Introduction to CSDM format

The core scientific dataset (CSD) model is a light-weight, portable, versatile, and standalone data model capable of handling a variety of scientific datasets. The model only encapsulates data values and the minimum metadata to accurately represent a p-component dependent variable, \((\mathbf{U}_0, ... \mathbf{U}_q, ... \mathbf{U}_{p-1})\), discretely sampled at M unique points in a d-dimensional coordinate space, \((\mathbf{X}_0, \mathbf{X}_1, ... \mathbf{X}_k, ... \mathbf{X}_{d-1})\). The model is not intended to encapsulate any information on how the data might be acquired, processed, or visualized.

The data model is versatile in allowing many use cases for most spectroscopy, diffraction, and imaging techniques. As such the model supports multi-component datasets associated with continuous physical quantities that are discretely sampled in a multi-dimensional space associated with other carefully controlled quantities, for e.g., a mass as a function of temperature, a current as a function of voltage and time, a signal voltage as a function of magnetic field gradient strength, a color image with a red, green, and blue (RGB) light intensity components as a function of two independent spatial dimensions, or the six components of the symmetric second-rank diffusion tensor MRI as a function of three independent spatial dimensions. Additionally, the model supports multiple dependent variables sharing the same \(d\)-dimensional coordinate space. For example, a simultaneous measurement of current and voltage as a function of time, simultaneous acquisition of air temperature, pressure, wind velocity, and solar-flux as a function of Earth’s latitude and longitude coordinates. We refer to these dependent variables as correlated-datasets.

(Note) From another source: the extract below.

First-principles data

compound & space group & system & functional & remark & result \\
\hline
CaGe2 & Cmmm & - & PBE+D3 & doubtful: it includes the strain energy of another functional's geometry & relative energy vs. the R$\bar{3}$m polymorph 101.9 meV atom⁻¹ \\
Na$_2$BaS$_2$ & P$\bar{3}$m1 & at the lattice parameters of BaAg$_2$S$_2$ & HSE06@PBE & - & calculated minimum direct energy gap 4.315 eV \\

The CSD model is independent of the hardware, operating system, application software, programming language, and the object-oriented file-serialization format utilized in serializing the CSD model to the file. Out of numerous file serialization formats, XML, JSON, property list, we chose the data-exchange oriented JSON (JavaScript Object Notation) file-serialization format because it is human-readable and easily integrable with any number of programming languages and field related application-software.